What is needed: According to the post about linking a TabBar and a SwipeView, what did the writer decide to create as a learning exercise?

Document segment:

--

问题
I'm getting started with QtQuick Controls 2.0. I have experience with C++ and a small amount of experience with Qt, but I have not worked with QML before.
I have a TabBar and a SwipeView that are linked to each other. What I mean by this is that when you select a page on the TabBar, the SwipeView goes to that page. When you swipe to a page from the SwipeView, the TabBar updates itself to reflect that.
As a learning exercise, I decided to create a button that would send the user to the second page. The issue is that I can't seem to find a way to do so without messing up the link between the TabBar and the SwipeView.
The following code is the best I've come up with. It correctly goes to the second page, and when I change the current page with the TabBar the SwipeView still updates. However, swiping to a new page no longer updates the TabBar. It appears that setting tabBar.currentIndex to swipeView.currentIndex only has the effect of setting by reference when done with the colon to initialize. Doing so with an equals sign sets by value. How can I move to a specific page while still maintaining the invariant that swipeView.currentIndex == tabBar.currentIndex?
// main.qml
import QtQuick 2.7
import QtQuick.Controls 2.0
import QtQuick.Layouts 1.0
ApplicationWindow {
visible: true
width: 640
height: 480
title: qsTr("Hello World")
SwipeView {
id: swipeView
anchors.fill: parent
currentIndex: tabBar.currentIndex
Page {
Button {
text: qsTr("Continue to Page 2")

--

Provided material:
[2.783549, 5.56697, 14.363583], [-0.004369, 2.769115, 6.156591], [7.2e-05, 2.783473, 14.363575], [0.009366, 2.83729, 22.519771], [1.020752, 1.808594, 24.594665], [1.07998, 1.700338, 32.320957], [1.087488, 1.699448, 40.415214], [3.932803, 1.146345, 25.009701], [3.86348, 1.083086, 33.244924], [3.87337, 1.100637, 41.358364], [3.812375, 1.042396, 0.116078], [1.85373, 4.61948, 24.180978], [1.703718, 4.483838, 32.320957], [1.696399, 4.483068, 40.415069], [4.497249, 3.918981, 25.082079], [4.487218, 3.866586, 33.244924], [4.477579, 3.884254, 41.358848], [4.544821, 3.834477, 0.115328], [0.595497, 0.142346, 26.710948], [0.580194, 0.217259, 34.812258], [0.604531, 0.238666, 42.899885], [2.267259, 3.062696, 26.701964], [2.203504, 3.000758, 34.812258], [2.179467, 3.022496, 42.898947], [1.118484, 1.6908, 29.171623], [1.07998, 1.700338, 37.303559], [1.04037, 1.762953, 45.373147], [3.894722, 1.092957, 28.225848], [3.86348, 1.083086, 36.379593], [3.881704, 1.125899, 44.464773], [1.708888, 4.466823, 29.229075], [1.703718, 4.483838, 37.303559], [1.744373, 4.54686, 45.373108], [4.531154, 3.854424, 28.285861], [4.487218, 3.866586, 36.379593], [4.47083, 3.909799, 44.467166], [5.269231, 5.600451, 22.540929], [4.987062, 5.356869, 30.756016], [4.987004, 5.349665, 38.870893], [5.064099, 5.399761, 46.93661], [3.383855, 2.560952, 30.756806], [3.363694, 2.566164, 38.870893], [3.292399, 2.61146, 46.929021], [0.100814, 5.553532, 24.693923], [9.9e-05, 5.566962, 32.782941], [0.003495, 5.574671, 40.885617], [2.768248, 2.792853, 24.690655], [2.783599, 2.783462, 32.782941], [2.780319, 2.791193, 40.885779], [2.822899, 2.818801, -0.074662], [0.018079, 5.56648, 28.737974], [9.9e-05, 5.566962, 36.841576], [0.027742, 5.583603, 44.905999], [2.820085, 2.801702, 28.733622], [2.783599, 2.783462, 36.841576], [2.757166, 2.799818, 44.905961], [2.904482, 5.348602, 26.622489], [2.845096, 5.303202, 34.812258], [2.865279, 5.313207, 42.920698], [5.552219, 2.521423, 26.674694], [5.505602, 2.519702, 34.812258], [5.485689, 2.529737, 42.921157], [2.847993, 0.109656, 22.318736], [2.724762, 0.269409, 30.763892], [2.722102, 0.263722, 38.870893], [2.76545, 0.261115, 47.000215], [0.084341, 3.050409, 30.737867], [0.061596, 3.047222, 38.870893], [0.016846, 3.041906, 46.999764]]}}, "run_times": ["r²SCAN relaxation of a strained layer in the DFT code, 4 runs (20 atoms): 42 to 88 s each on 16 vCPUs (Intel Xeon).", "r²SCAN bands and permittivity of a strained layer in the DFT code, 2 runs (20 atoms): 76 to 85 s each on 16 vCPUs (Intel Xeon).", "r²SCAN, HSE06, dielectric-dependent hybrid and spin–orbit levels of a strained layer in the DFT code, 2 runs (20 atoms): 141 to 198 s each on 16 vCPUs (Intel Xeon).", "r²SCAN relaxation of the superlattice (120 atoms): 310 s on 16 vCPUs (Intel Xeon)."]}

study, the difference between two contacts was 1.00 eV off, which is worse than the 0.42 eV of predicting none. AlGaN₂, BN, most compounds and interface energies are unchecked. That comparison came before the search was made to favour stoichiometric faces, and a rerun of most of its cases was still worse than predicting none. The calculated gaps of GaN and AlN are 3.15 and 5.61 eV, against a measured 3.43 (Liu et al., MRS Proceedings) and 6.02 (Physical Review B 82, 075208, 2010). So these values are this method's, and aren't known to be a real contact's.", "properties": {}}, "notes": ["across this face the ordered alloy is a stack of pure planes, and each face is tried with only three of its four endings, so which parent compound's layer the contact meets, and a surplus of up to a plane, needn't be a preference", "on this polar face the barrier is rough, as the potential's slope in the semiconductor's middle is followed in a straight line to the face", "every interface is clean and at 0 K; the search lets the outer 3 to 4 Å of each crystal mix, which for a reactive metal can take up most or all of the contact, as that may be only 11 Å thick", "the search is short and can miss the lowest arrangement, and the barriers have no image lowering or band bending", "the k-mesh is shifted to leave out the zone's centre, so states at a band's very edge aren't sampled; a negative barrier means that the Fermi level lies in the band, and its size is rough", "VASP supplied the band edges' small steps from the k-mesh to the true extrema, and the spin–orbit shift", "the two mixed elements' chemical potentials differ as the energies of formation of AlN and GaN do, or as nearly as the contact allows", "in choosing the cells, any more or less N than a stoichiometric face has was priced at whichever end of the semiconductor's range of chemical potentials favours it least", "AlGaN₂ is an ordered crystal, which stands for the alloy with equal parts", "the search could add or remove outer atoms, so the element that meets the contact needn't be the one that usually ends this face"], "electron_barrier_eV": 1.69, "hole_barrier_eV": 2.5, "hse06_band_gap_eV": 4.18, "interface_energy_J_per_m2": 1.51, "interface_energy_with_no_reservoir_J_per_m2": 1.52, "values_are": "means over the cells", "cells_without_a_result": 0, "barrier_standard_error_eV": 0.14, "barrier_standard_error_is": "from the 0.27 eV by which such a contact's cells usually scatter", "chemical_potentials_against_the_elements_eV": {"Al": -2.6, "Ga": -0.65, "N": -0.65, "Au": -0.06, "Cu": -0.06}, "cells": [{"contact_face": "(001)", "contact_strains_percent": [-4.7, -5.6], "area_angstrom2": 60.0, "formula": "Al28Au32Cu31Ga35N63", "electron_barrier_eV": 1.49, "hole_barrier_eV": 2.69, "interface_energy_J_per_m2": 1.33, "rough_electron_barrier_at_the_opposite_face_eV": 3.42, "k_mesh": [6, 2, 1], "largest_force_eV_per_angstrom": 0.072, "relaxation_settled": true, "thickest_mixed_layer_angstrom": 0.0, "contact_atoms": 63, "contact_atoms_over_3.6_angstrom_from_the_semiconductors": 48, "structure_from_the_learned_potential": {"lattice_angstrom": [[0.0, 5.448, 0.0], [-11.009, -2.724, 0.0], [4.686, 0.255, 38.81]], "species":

--

Your response: A button that would send the user to the second page.